Honk if you see a driverless truck in Bentonville, Ark. It’s probably Gatik’s autonomous delivery vehicle making the trip from one of Walmart Inc.’s Super Centers to a Neighborhood Market. The Mountain View, Calif.-based Gatik, claims its middle mile delivery solution is the world’s first autonomous vehicle to operate without a safety driver behind the wheel.
Gatik CEO Gautam Narang said there is a human in the equation supervising the route. The company has been operating autonomous vehicles for the last three months. “We’re doing four to six runs daily, seven days a week,” he told me. “This is our first market. We’ve been doing this for the last 12 months.
Narang admitted,“We’ve had a lot of heads turning. Now, it’s part of everyone’s life. We’ve kept the general public informed and educated them.”
Autonomous trucks work well in unique B2B situations, Narang said, adding that the service isn’t designed for deliveries to consumers at this time. “That’s not the use case,” he said. “We target B2B logistics for a distribution center to a dark store to multiple retail locations.
Narang said last mile delivery to consumers’ homes is still a few years away, but he expects Gatik to reach the milestone sooner. The company’s driverless trucks unlock the advantages of autonomous delivery, including increased speed and responsiveness when fulfilling e-commerce orders, increased asset utilization and enhanced safety for all drivers.
“Through our work with Gatik, we’ve identified that autonomous box trucks offer an efficient, safe and sustainable solution for transporting goods on repeatable routes between our stores,” said Tom Ward, senior vice president of last mile at Walmart U.S. “We’re thrilled to be working with Gatik to achieve this industry-first, driverless milestone in our home state of Arkansas and look forward to continuing to use this technology to serve Walmart customers with speed.”
MORE FOR YOU
“Arkansas and Gatik have shifted into the future with Gatik’s self-driving delivery trucks,” said Arkansas Governor Asa Hutchinson. “It’s fitting that Arkansas, which is home to the greatest retail companies in the world, is the launching pad for this innovation in retail delivery.”
“This milestone signifies a revolutionary breakthrough for the autonomous trucking industry,” said Gautam Narang, CEO and co-founder of Gatik. “Our deployment in Bentonville is not a one-time demonstration. These are frequent, revenue-generating, daily runs that our trucks are completing safely in a range of conditions on public roads, demonstrating the commercial and technical advantages of fully driverless operations on the middle mile.

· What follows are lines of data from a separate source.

* ordered PbS0.5Se0.5(110) surface (space group P4mm, No. 99), 12.3 Å film: HSE06 hybrid DFT computed E_gap 1.7 eV; vs experimental value: bulk PbS0.5Se0.5 (alloy, Fm-3m): band gap 0.33 eV (300 K)
* ScGaO3 (space group R3c, No. 161), W-on-Ga substitution, 1 in 8: DFT (PBE) total spin moment per cell 3.002 μ_B
* Li3Mg3Ag2 (space group Amm2), Cd substituting for Li (site 1 of 2), 1 in 12: DFT (PBE) mean density of states in a window of roughly ±0.4 eV centred on EF 0.353 states/eV per atom
* Y2Tl5In (space group I4/mmm): DFT (PBE) mean density of states in a window of roughly ±0.4 eV centred on EF 0.519 states/eV per atom
* PbSiGe2 (space group R3m): r2SCAN meta-GGA mean density of states in a window of roughly ±0.4 eV centred on EF 0.118 states/eV per atom
* monoclinic ZrO2 (space group P21/c), F substituting for O (3-fold site), 1 in 16: DFT (PBE) computed max. energy gap near EF 3.577 eV, computed occupied-unoccupied gap 0.000 eV; vs experimental value: undoped ZrO2 (P21/c): band gap 5.5 eV
* α′-Ag3In: DFT (PBE) mean density of states in a window of roughly ±0.4 eV centred on EF 0.313 states/eV per atom
* Sc2O3, (0001) film, about 7 Å thick, with Se for the outermost O: DFT-LDA computed E_gap 0.0 eV
* NiAs-type NiBi (space group P63/mmc): DFT-LDA mean density of states in a window of roughly ±0.2 eV centred on EF 0.643 states/eV per atom, mean magnitude of the group velocity on the Fermi surface 6.165 10⁵ m/s
* Ba2SrHf2TiO9 (space group Cmmm, No. 65): MACE-MPA-0 (machine-learned potential) formation energy from the elements -3.4 eV per atom
* ScGe2SbTe5 (space group P3m1), Cl substituting for Te (next to 3 Ge and 3 Sb), 1 in 20: DFT-LDA (remark: doubtful) total spin moment per cell 0.000 μ_B, maximum local spin moment 0.000 μ_B
* ordered W0.5Mo0.5Te2, As-on-Te substitution (next to 2 Mo and 1 W) in a sheet, 1 in 24: r2SCAN meta-GGA computed max. energy gap near EF 1.112 eV, computed occupied-unoccupied gap 0.000 eV
* Si3Ge2Sn(100) surface (space group Imm2, No. 44), 6.1 Å film, hydrogen-capped: DFT (PBE) centre-to-centre vertical distance between the film's highest and lowest atoms other than hydrogen 4.155 angstrom, shortest distance between non-H atoms 2.357 angstrom
* PdPt7GeSi7 (space group P1, No. 1): DFT (PBEsol) mean density of states in a window of roughly ±0.4 eV centred on EF 0.260 states/eV per atom, enthalpy of mixing ΔH_mix from the Pm end members Pt8GeSi7 and Pd8GeSi7 -2.646 meV per atom
* PdTiMoSe6 (space group Cm): PBE+D3(BJ) formation energy from the elements -0.6 eV per atom
* PtZnSn2(10-10) surface (space group P-3m1, No. 164), 3.8 Å film: DFT (PBEsol) mean density of states in a window of roughly ±0.2 eV centred on EF 0.618 states/eV per atom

We’re thrilled to enable Walmart’s customers to reap the benefits.”
Gatik and Walmart in December 2020 received the Arkansas State Highway Commission’s approval to remove the safety driver from Gatik’s autonomous trucks, following the completion of 18 months of successful operations.

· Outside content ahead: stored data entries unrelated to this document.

Simulation summary

1. HfRh3B in Pm-3m, (100) surface: r²SCAN specific surface energy 2.24 J/m²
2. Y6CoBi2 in Imm2: r2SCAN+rVV10 B$_{0}$ 59 GPa
3. monoclinic Cu$_{2}$CdSnSe$_{3}$S in Cm, No. 8: HSE calculated E$_{g}$^dir 0.74 eV, calculated energy gap including spin-orbit interaction 0.68 eV
4. sulvanite-type Cu3TaSe4 in P-43m, neutral Ta vacancy, Ta-rich: r²SCAN ΔE$_{f}$ 5.44 eV
5. triclinic Ba$_{8}$Sr$_{7}$TcO$_{2}$(O$_{2}$)$_{15}$ in P1, No. 1: r²SCAN formation enthalpy -1.99 eV atom⁻¹
6. cubic VFe in Fd$\bar{3}$m, No. 227: r²SCAN area-averaged γ of the equilibrium crystal shape (ECS) 2.844 J/m², area fraction of the dominant facet family in the Wulff shape 33 %, flatness of the Wulff construction 1, elongation of the Wulff shape 1, sphericity (Wulff construction) 0.98, formation energy at a particle size of 5 nm 0.194 eV atom⁻¹
7. Sc5Te in P4/mmm: r²SCAN average volume per atom 24.1 A^3/atom
8. orthorhombic HfMoAl(101) surface in Cmcm, No. 63: r²SCAN work function Φ 4.08 eV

As part of its roadmap for removing the safety driver, Gatik went through a comprehensive stakeholder engagement strategy, involving state and local leadership and emergency services, and will continue to hold ongoing informational workshops concerning its ground-breaking autonomous operations.

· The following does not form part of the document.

DFT results

At the GGA-PBEsol level, rock salt TaC (space group #225) (pressure: 6 GPa) shows a bulk modulus of 372 GPa. In experiments on TaC (Fm-3m) at ambient pressure, the bulk modulus is 344 GPa (room-temperature experiment of Brown et al. 1966). At the PET-OMat-S (machine-learned potential) level, Li2AuGe (space group F-43m) shows a formation energy of -0.50 eV per atom.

Gatik in 2019 had a 100 percent safety record across multiple operational sites in North America, including Arkansas, Texas, Louisiana and Ontario. Gatik focuses exclusively on fixed, repeatable delivery routes to maximize safety, using proprietary, commercial-grade autonomous technology that’s purpose built for B2B short-haul logistics.
By constraining the operational design domain, Gatik has been able to achieve the safe removal of the safety driver much more quickly than other applications, such as passenger transportation or B2C delivery. The complex urban route in Bentonville involves safely navigating intersections, traffic lights and merging on dense urban roads.
As retailers increasingly opt for hub-and-spoke distribution models to meet consumer needs, the middle mile has emerged as a critical component of the supply chain, Garang said. In the last decade, shorter, urban routes have become more important, with 65 percent of all routes under 500 miles and routes under 100 miles growing by 37 percent in the past decade. Gatik’s autonomous solution helps increase efficiencies and to consumer needs by delivering on the promise of autonomy today.
Narang said the autonomous vehicles follow posted speed limits, and never exceed them, even if traffic is moving faster. The trucks stay in the far right lane of most roadways.
“Depending on the time of day, we can adjust the driving style,” he said. “We’re the first and only company doing this on a commercial route on a daily basis. Others have promised to be operational by 2023 or 2024. We started our B2B routes in 2017.
Gatik said autonomous vehicles are among the main trends in retail at the moment due to the labor shortage.